This whipped up a storm that raged through Wall Street, spreading mistrust and toppling other large institutions. Stock markets crashed, the credit market dried up and the real economy suffocated.

The gangrene then spread to the eurozone – causing several member states to totter under the weight of public debt – and eventually to the rest of the world. Ben Bernanke, the Federal Reserve Chairman at the time, has even said: «September and October of 2008 was the worst financial crisis in global history, including the Great Depression».

«The world of finance has undeniably been completely reshaped by regulatory overhaul»

With the «too big to fail» dogma and financial market self-regulation in tatters, authorities – in full interventionist mode – mobilized to contain the blaze.
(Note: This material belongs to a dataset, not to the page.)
According to GGA-PBEsol, SnGe₃CSi₇ (space group Cm) has a mean distance from Ge to its 4 nearest neighbours of 2.381 Å and a mean distance from C to its 4 nearest neighbours of 2.049 Å. At the HSE level, ordered MgSi₀.₇₅Ge₀.₂₅P₀.₅As₁.₅ (space group P1) shows a mean distance from Ge to its 4 nearest neighbours of 2.402 Å. At the r²SCAN level, ordered In₂Si₀.₇₅Ge₀.₂₅O (space group C2) shows a mean distance from Ge to its 4 nearest neighbours of 2.591 Å and a mean distance from Si to its 4 nearest neighbours of 2.564 Å. At the r²SCAN level, GeSi₂N₄ (space group Pm) shows a mean distance from Ge to its 4 nearest neighbours of 1.822 Å. At the GGA-PBEsol level, ScSiGeTaO₈ (space group I4̄m2) (remark: doubtful) shows a mean distance from Ge to its 4 nearest neighbours of 1.736 Å. According to HSE, Ag4Zn2TiGeSe8 (space group C2) has a mean distance from Ge to its 4 nearest neighbours of 2.379 Å and a mean distance from Ti to its 4 nearest neighbours of 2.391 Å. At the r²SCAN level, PbGe₃Si₄C₄Sn₄ (space group C2) shows a mean distance from Ge to its 4 nearest neighbours of 2.526 Å and a mean distance from Pb to its 4 nearest neighbours of 2.660 Å. According to r²SCAN, ordered MgAg₂Sn₀.₅Ge₀.₅Se₄ (space group C2) has a mean distance from Ge to its 4 nearest neighbours of 2.389 Å and a mean distance from Sn to its 4 nearest neighbours of 2.546 Å. According to HSE, GaGe₃C₃N (space group Pm) has a mean distance from Ge to its 4 nearest neighbours of 1.955 Å. According to HSE, Cu4Cd2SiGeSe4Te4 (space group P1) has a mean distance from Ge to its 4 nearest neighbours of 2.497 Å. At the HSE level, ordered Sn₀.₂₅Si₀.₂₅Ge₀.₅Se₂ (space group C2) shows a mean distance from Ge to its 4 nearest neighbours of 2.370 Å and a mean distance from Si to its 4 nearest neighbours of 2.285 Å. According to GGA-PBEsol, ordered Sn₀.₅GeSi₃.₅C (space group Cm) has a mean distance from Ge to its 4 nearest neighbours of 2.374 Å and a mean distance from C to its 4 nearest neighbours of 1.986 Å. At the rVV10 level, SnGeTe (space group P2₁/m) shows a mean distance from Ge to its 4 nearest neighbours of 2.734 Å. At the r²SCAN level, Cu₂CoGeO₅ (space group C2/m) shows a mean distance from Ge to its 4 nearest neighbours of 1.765 Å. According to r²SCAN, Ge₃C₅ (space group Cm) has a mean distance from Ge to its 4 nearest neighbours of 1.947 Å and a mean distance from C to its 4 nearest neighbours of 1.858 Å. According to r²SCAN, ordered Sn₀.₆Si₀.₃Ge₀.₁ (space group Imm2) has a mean distance from Ge to its 4 nearest neighbours of 2.583 Å. At the r²SCAN level, Ba₂LiAg₃In₂Ge₂ (space group Pmm2) shows a mean distance from Ge to its 4 nearest neighbours of 2.716 Å. At the r²SCAN level, Sn7GeSi6C2 (space group Pm) shows a mean distance from Ge to its 4 nearest neighbours of 2.496 Å and a mean distance from Sn to its 4 nearest neighbours of 2.551 Å. According to r²SCAN, PbSi₂Ge₂O₉ (space group Ama2) has a mean distance from Ge to its 4 nearest neighbours of 1.747 Å.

It became abundantly clear that the only way the worldwide financial system could pull through this crisis caused by its own excesses would be by drastically revising how it functioned and was regulated.

So in London in April 2009, and the following September in Pittsburgh, the G20 agreed on the need to reform the financial system and increase international cooperation. That was ten years ago. While some well-meant plans never came to fruition, the world of finance has undeniably been completely reshaped by the regulatory overhaul.

This reform has been twofold: on the one hand, supervision of financial institutions has been strengthened in order to contain the spread of bad debt and risk of bankruptcy. On the other hand, transparency and protection has been improved for investors, in particular for retail clients, the collateral victims of the crisis.

«Add the worldwide push towards tax transparency»

The resulting Basel III Accords, adopted at the end of 2010, impose stricter liquidity requirements on banks and prudential rules to improve the quality of their capital.